(Bloomberg) -- Amtrak’s new expansion plan that requires a $75 billion federal government investment over fifteen years relies on state partnerships to add intercity service, minimizing the risk of taxpayers being on the hook for large additional subsidies, the railroad’s top official said.

The expansion plan was unveiled after Congress passed a $550 billion infrastructure bill that includes $66 billion for passenger rail improvements that be split between Amtrak and the U.S. Federal Railroad Administration. It calls for adding 39 new routes that Amtrak officials said would bring service to 160 new communities. 

“The structure here really relies on states buying this service,” Chief Executive Officer Stephen Gardner said in an interview with Bloomberg News on Wednesday. “These state-supported routes they rely on states basically paying the difference between revenue and operating expense and some capital.” 

Gardner cited a recent $3.7 billion deal between Amtrak, CSX Corp.’s rail service and Virginia to expand service in that state. He said the company is eyeing other potential city pairs between which it could provide “trip time competitive service” that would provide an alternative to intercity road trips. 

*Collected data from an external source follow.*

Zn2Cu [P4/nmm], -3.6% biaxial strain in the (001) plane by HISS -> density of states within about 0.2 eV of the Fermi level 0.181 states/eV per atom, energy relative to the unstrained cell 5.773 meV/atom, mean in-plane stress, positive in tension -1.545 GPa
CdRuPdIn [F-43m], on the lattice of MgRuPdIn by MS2 -> density of states within about 0.2 eV of the Fermi level 0.409 states/eV per atom, mean Fermi velocity 5.503 10⁵ m/s
Ba5Au2O8 [I4/mmm] by WC -> volume 17.3 Å³ per atom
AgAl2S3I [Cm], on the lattice of AgGa2S3I by r²SCAN (remark: without LO-TO splitting) -> highest zone-center phonon frequency 462 cm⁻¹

According to DFT (r2SCAN), MoGe2(0001) (space group P6222) (slab: large) has an OH adsorption energy (r2SCAN) of -0.70 eV, a SH adsorption energy (r2SCAN) of -1.19 eV and an adsorption energy of OH relative to that of SH at the r²SCAN level of 0.49 eV. At the hybrid DFT (HSE06) level, the neutral O vacancy (VO) in ScIn2(BO3)3 (space group P-3c1) (O-rich) shows a formation enthalpy of 5.8 eV. According to DFT (r2SCAN), Ta2W2As (space group P4/nmm) has a theoretical Eg of 0.0 eV. According to HSE06+D3, BiSbS3 (space group Pnma) has a theoretical minimum direct energy gap of 1.62 eV, a theoretical band-gap energy (incl. SOC) of 1.28 eV, a crystallographic density Dx of 6.09 g/cm3 and a formation energy ΔEcp relative to the most competing phases of 2 meV atom⁻¹. At the hybrid DFT (HSE06) level, Ti16Ge8O47Te (space group P1) shows a theoretical Eg of 3.7 eV. According to DFT (r2SCAN), Zn4In (space group Cmcm) has a crystallographic density Dx of 7.43 g/cm3, a formation energy ΔEcp relative to the most competing phases of 69 meV atom⁻¹, a cohesive energy of 1.59 eV atom⁻¹ and a density of states at the Fermi energy of 0.32 per eV per atom. According to r²SCAN+U, Mg2NiMnO4 (space group P4/mmm) has a maximum magnetic moment on an individual atom of 4.15 Bohr magnetons, a magnetic polarization J of 0.00 T and an E(lowest non-FM order) − E(FM) of -91 meV per magnetic atom. At the r²SCAN+rVV10 level, PdAuBi3 (space group Pm) shows a formation energy from the elements of -0.1 eV atom⁻¹. At the DFT (r2SCAN) level, ThSn2O6 (space group C2/m) shows a net magnetization of 0.0 μB/atom. According to hybrid DFT (HSE06), CsAg5Se3 (space group P42/mnm) has a formation energy from the elements of -0.4 eV atom⁻¹. According to DFT (r2SCAN), ordered In0.75Al0.25P (space group P-43m) has a mean atomic volume of 24 Å^3/atom. According to DFT (r2SCAN), WSb2O6 (space group Pc) has a bulk modulus B of 54 GPa. According to G₀W₀@r²SCAN (with r²SCAN's spin-orbit coupling added), Li2(NH3)2Te (space group P-3m1) has a theoretical lowest direct energy gap at the G0W0 level including spin–orbit interaction of 2.71 eV and a theoretical G0W0+SOC direct–fundamental gap difference of 0.00 eV. According to r²SCAN+rVV10, NaLi3TiTeSe3(101) (space group Pnma) has a surface formation energy of 0.4 J/m2. At the r²SCAN+rVV10 level, GdCuHg7Cd3Te4Se8(010) (space group P1) shows a surface formation energy of 0.3 J/m2. At the r²SCAN+U level, GdFe15InSi15O48 (space group P1) shows a bulk modulus B of 96 GPa. At the DFT (r2SCAN) level, La2GaN3(111) (space group C2/c) shows a surface formation energy of 1.2 J/m2. According to hybrid DFT (HSE06), GaCrV3MoO9 (space group P321) has a mean atomic volume of 10 Å^3/atom. At the DFT (r2SCAN) level, Cu2O3 (space group Fdd2) shows a bulk modulus B of 118 GPa. At the DFT (r2SCAN) level, ordered Ga2Sn0.5Ge0.5S (space group I-4) shows a mean atomic volume of 24 Å^3/atom. At the DFT (r2SCAN) level, LaNi2Rh3 (space group P6/mmm) shows a bulk modulus B of 176 GPa. According to r²SCAN+rVV10, Bi3Sb2Br15 (space group Cmc21) has a theoretical Eg of 2.5 eV. At the r²SCAN+U level, FeAl10Mo9O30 (space group P1) shows a bulk modulus B of 135 GPa. According to r²SCAN+rVV10, K3SrTeBr3 (space group P4/mmm) has a mean atomic volume of 36 Å^3/atom.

Q: What does DFT-HSE06 give for Ga4Cu3InO8 (space group Pmm2)?
A: The theoretical gap between the highest occupied and lowest unoccupied levels is 0.000 eV.

Task: estimate the PBE0 result for wurtzstannite SnZnCu2S4.
Answer: theoretical gap between the highest occupied and lowest unoccupied levels 1.904 eV

Q: What does DFT (LDA) give for Al substituting for Ge (site 6 of 6) in Ge11C (space group C2) (1 in 22)?
A: The theoretical gap between the highest occupied and lowest unoccupied levels is 0.000 eV.

Task: estimate the DFT-PBEsol result for Sn on the Al site (site 3 of 4) in Al4GaInSb6 (space group P1) (1 in every 8 substituted).
Answer: theoretical gap between the highest occupied and lowest unoccupied levels 0.000 eV

Q: What does rev-vdW-DF2 give for a neutral Te vacancy (site 3 of 9) in BiIn3Sb2Te9 (space group P1) (30-atom cell)?
A: The theoretical gap between the highest occupied and lowest unoccupied levels is 0.000 eV.

Task: estimate the DFT-HSE06 result for Pb substituting for Al (site 3 of 5) in InAl5Sb6 (space group Pm) (1 in 10).
Answer: theoretical gap between the highest occupied and lowest unoccupied levels 0.000 eV

Task: estimate the DFT-PBEsol result for C on the N site (site 3 of 7) in Sc4Y3N7 (space group Imm2) (1 in every 14 substituted).
Answer: theoretical gap between the highest occupied and lowest unoccupied levels 0.000 eV

Task: estimate the mTASK result for Si on the N site (site 4 of 5) in ordered Sc0.75Ga0.25N (space group Pmmm) (doped with 12.5% silicon).
Answer: theoretical gap between the highest occupied and lowest unoccupied levels 0.000 eV

Q: What does DD-r²SCANH give for Cu substituting for Si (site 1 of 2) in SiO2 (space group Ibam) (1 in 12)?
A: The theoretical gap between the highest occupied and lowest unoccupied levels is 3.985 eV, the cell spin magnetic moment is 3 μB and the largest single-site spin moment (m_max) is 1.166 μB.

Q: What does evGW0@r²SCAN give for Co on the Si site in eulytine (Bi4Si3O12) (1 in every 6 substituted)?
A: The theoretical gap between the highest occupied and lowest unoccupied levels is 3.630 eV.

Q: What does DFT-HSE06 give for the neutral In self-interstitial in Al3In4PAs6 (space group R3m) (cell size N_atoms = 42)?
A: The theoretical gap between the highest occupied and lowest unoccupied levels is 0.000 eV.

Task: estimate the DFT-HSE06 result for a neutral Mg vacancy (site 3 of 3) in Ni3Mg5O8 (space group R-3m) (cell size N_atoms = 32).
Answer: theoretical gap between the highest occupied and lowest unoccupied levels 1.694 eV, cell spin magnetic moment 10 μB and largest single-site spin moment (m_max) 1.701 μB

Calculated properties

With r²SCAN, we obtain for La2Zn6In in P-3m1 an electronic DOS at the Fermi energy of 0.54 per eV per atom.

Calculated properties

With r2SCAN, we obtain for Ba4TiTa3O12 (space group Im-3m) an E_form of -3.24 eV atom⁻¹.
With r2SCAN+rVV10, we obtain for YCuAlP (space group Pmmn) an E_form of -1.01 eV atom⁻¹.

“So the federal government becomes the capital partner but the ongoing operating expense is the responsibility of the states and Amtrak,” Gardner said.  

Amtrak currently operates 29 Amtrak routes where state governments provide funding to maintain service on routes shorter that than 750 miles (1,200 kilometers). Congress passed legislation in 2008 allowing the company to shift passenger rail costs to states in exchange for states having more control over their rail service levels.